[Raw Msg Headers][Date Prev][Date Next][Thread Prev][Thread Next][Date Index][Thread Index]

Re: Issues for Solaris 2.5.1 and 2.99.45

> Solaris 2.5.1
> Zmailer 2.99.45
> A few problems. I tried pushing about 100,000 messages through it 
> as my first acid test (real traffic).
> (1) Logging scheduler output I got 53MB of the following message type:
> 19970317192004 DBGdiag: # smtpclient:15563: lockaddr: file '541305-13635' host 
> '?host?' expected '~' found ' '

	It means that two smtp-clients have been processing same message
	in parallel.  It is a no-no situation actually.

	The presense of '?host?' propably means that you are running
	scheduler without sending host-selectors down to the TA programs.
	That is, you have the  smtp/*  defined in the ancient manner of:
		command="smtp $host"

## WHAT IS NEEDED
According to the mailing list message about Zmailer on Solaris, how many megabytes of the DBGdiag message type turned up when scheduler output was logged?

## EXTRACTED ENTRIES
Relaxed crystal structures

YNi2Tl (Pmma), relaxed in r2SCAN:
{"group": "Pmma", "cell": {"a": 5.083, "b": 3.985, "c": 7.084}, "sites": [["Y", "2e", 0.25, 0, 0.2673], ["Ni", "2b", 0, 0.5, 0], ["Ni", "2e", 0.25, 0, 0.8956], ["Tl", "2f", 0.25, 0.5, 0.647]]}

YPt2In (Fm-3m), relaxed in r2SCAN:
{"group": "Fm-3m", "cell": {"a": 6.761}, "sites": [["Y", "4a", 0, 0, 0], ["Pt", "8c", 0.25, 0.25, 0.25], ["In", "4b", 0.5, 0.5, 0.5]]}

LuPt2In (Imm2), relaxed in r2SCAN:
{"group": "Imm2", "cell": {"a": 14.269, "b": 6.537, "c": 4.782}, "sites": [["Lu", "2a", 0, 0, 0.03], ["Lu", "4c", 0.3338, 0, 0.9924], ["In", "2b", 0, 0.5, 0.0248], ["In", "4c", 0.167, 0, 0.4944], ["Pt", "4d", 0, 0.2471, 0.5376], ["Pt", "8e", 0.3332, 0.2489, 0.4883]]}

ScPt2In (I4/mmm), relaxed in r2SCAN:
{"group": "I4/mmm", "cell": {"a": 4.849, "c": 5.95}, "sites": [["Sc", "2a", 0, 0, 0], ["In", "2b", 0, 0, 0.5], ["Pt", "4d", 0, 0.5, 0.25]]}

## WRITTEN SOLUTION
53MB